Am 15.11.2011 06:28, schrieb Dong Xu Wang:
> From: Dong Xu Wang <wdon...@linux.vnet.ibm.com>
> 
> Provide a new file format: add-cow. The usage can be found in add-cow.txt of
> this patch.
> 
> Signed-off-by: Dong Xu Wang <wdon...@linux.vnet.ibm.com>
> ---
>  Makefile.objs          |    1 +
>  block.c                |    2 +-
>  block.h                |    1 +
>  block/add-cow.c        |  417 
> ++++++++++++++++++++++++++++++++++++++++++++++++
>  block_int.h            |    1 +
>  docs/specs/add-cow.txt |   57 +++++++
>  6 files changed, 478 insertions(+), 1 deletions(-)
>  create mode 100644 block/add-cow.c
>  create mode 100644 docs/specs/add-cow.txt
> 
> diff --git a/Makefile.objs b/Makefile.objs
> index d7a6539..ad99243 100644
> --- a/Makefile.objs
> +++ b/Makefile.objs
> @@ -31,6 +31,7 @@ block-obj-$(CONFIG_LINUX_AIO) += linux-aio.o
>  
>  block-nested-y += raw.o cow.o qcow.o vdi.o vmdk.o cloop.o dmg.o bochs.o 
> vpc.o vvfat.o
>  block-nested-y += qcow2.o qcow2-refcount.o qcow2-cluster.o qcow2-snapshot.o 
> qcow2-cache.o
> +block-nested-y += add-cow.o
>  block-nested-y += qed.o qed-gencb.o qed-l2-cache.o qed-table.o qed-cluster.o
>  block-nested-y += qed-check.o
>  block-nested-y += parallels.o nbd.o blkdebug.o sheepdog.o blkverify.o
> diff --git a/block.c b/block.c
> index 86910b0..a2be27b 100644
> --- a/block.c
> +++ b/block.c
> @@ -106,7 +106,7 @@ int is_windows_drive(const char *filename)

## Exercise goal:
According to the patch, in which file is the usage of the add-cow format described?

## Given data:
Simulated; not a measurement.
{"formula": "YbPdIn2", "space_group": "Cmcm", "property": "dilute substitutional solute", "of": {"solute": "Cu"}, "method": {"name": "r²SCAN supercell, relaxed in a fixed cell and corrected for its strain", "program": "dft", "known_error": "In pure non-magnetic metals, plain r²SCAN missed 22 measured heats of solution by 0.13 eV on average and up to 0.5, 32 changes of volume by 0.6 Å³ and up to 3.8, with transition metals' the worst, and 18 bindings with a vacancy by 0.07 eV and up to 0.2, and all three heats at saturation were 0.3 to 0.7 eV too high; no compound was checked."}, "notes": ["One atom of Cu took the place of one of Pd or In or Yb in a supercell of 48 atoms that repeats every 10.3 Å, and the atoms were relaxed in the fixed cell. Each of three unlike sites was calculated.", "The values leave out spin–orbit coupling.", "The remaining notes are on the crystal's structure and ground state.", "r²SCAN binds trivalent Yb too weakly, by about 0.6 eV for each Yb atom beyond its usual error, and divalent YbCl₂ by 0.4, in our tests against measurement. It also puts Yb's filled 4f levels too high, which narrows the gap of a compound of divalent Yb or closes it."], "caution": "Some of these results are doubtful; see the notes after them.", "structure": {"cell": {"a": 4.442, "b": 10.342, "c": 7.767}, "sites": [["Yb", "4c", 0, 0.0681, 0.25], ["Pd", "4c", 0, 0.784, 0.25], ["In", "8f", 0, 0.3576, 0.0519]], "relaxed_in": "r²SCAN", "starting_structure": "a calculated one from the Materials Project"}, "values": {"replaces": "Pd", "heat_of_solution_from_its_element_eV": 0.06, "chemical_potential_of_the_replaced_atom_for_that_heat_from_its_element_eV": -1.17, "heat_of_solution_at_saturation_eV": 0.07, "change_of_volume_Å3_per_solute_atom": -2.8}, "ground_state": {"method": "r²SCAN", "program": "dft", "energy_above_hull_meV_per_atom": 0, "magnetic_order": "none"}, "notes_on_the_results": {"notes": ["Its heat of solution on Pd is 0.06 eV, counted from fcc Cu (space group Fm-3m). That is for the growth of the host that favours the solute most, with a chemical potential, counted from the element at 0 K, of −1.17 eV for Pd, in equilibrium with solid YbIn₂ from the Materials Project. The heat would be 0.58 eV on In and 1.17 eV on Yb, in the growth that favours each. So those differences needn't be site preferences. The Cu prefers the site of Pd to that of In by 0.74 eV where the host is grown poorest in Pd, the site of Pd to that of In by 0.15 eV where it is poorest in In, and the site of Pd to that of In by 0.66 eV where it is poorest in Yb. At saturation the heat on Pd is 0.07 eV, with chemical potentials, counted from the elements at 0 K, of −0.01 eV for Cu and −1.17 eV for Pd, in equilibrium with solid YbIn₂ from the Materials Project, solid YbCu₄In from the Materials Project and solid Yb₂PdIn₈ (structure by analogy). That heat depends on how stable solid Yb₂PdIn₈ really is, for which only a predicted structure was used. The higher the heat at saturation, the less dissolves.", "With the Cu on Pd, relaxing moves the nearest atoms: 6 In by 0.04 Å inwards; 3 Yb by 0.02 Å outwards on average. The Cu stays on the site, and as nearest neighbours has 6 In at 2.71 to 2.78 Å and 3 Yb at 2.99 to 3.14 Å. By the cell's stress and the host's bulk modulus, each atom of Cu would shrink the crystal by 2.8 Å³, or 12% of a mean atom's volume. The Cu has next to no moment.", "On In the Cu would change the volume by −9.6 Å³, and has 3 Pd at 2.77 Å, 4 In at 2.90 to 3.17 Å and 3 Yb at 3.24 Å. On Yb it would change the volume by −5.1 Å³, ends 1.19 Å off the site, and has 2 Pd at 2.71 to 2.78 Å and 4 In at 2.71 to 2.78 Å.", "No site between the atoms was calculated. Each cell was relaxed again after the Cu had been pushed 0.3 Å off its place, so that no symmetry could hold it. That lowered the cell's energy by 0.22 eV for the lone Cu on Yb, and the results above are for that form. A lower form may still have been missed. Zero-point motion and the entropy of vibrations are left out.", "The remaining notes are on the crystal's structure and ground state.", "Learned potentials relaxed some other structures of this formula and put them higher, and DFT didn't calculate them, so one may still be lower.", "Spin–orbit coupling takes the ground state's density of states at the Fermi level from 0.73 to 1.71 per eV per atom. So large a change may come from a sharp peak, and is then unreliable."]}, "run_times": {"this_property": ["Choice of a supercell: 3 s on 16 vCPUs (AMD EPYC).", "r²SCAN single point, 11 runs: from 8 s (8 atoms, 864 k-points) to 15 min (48 atoms, 144 k-points) on 16 vCPUs, summing to 49 min.", "r²SCAN relaxation in a fixed cell, 10 runs (48 atoms, 3×3×3 k-mesh): from 44 s (4 steps) to 3.2 min (5 steps) on 16 vCPUs, summing to 20 min.", "Together these used 18 vCPU-hours.", "Its runs, timed or not, include those on the perfect crystal, but not any shared ones behind its elements' energies and its competing phases."]}}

## Result of the exercise:
In add-cow.txt, which is part of the patch.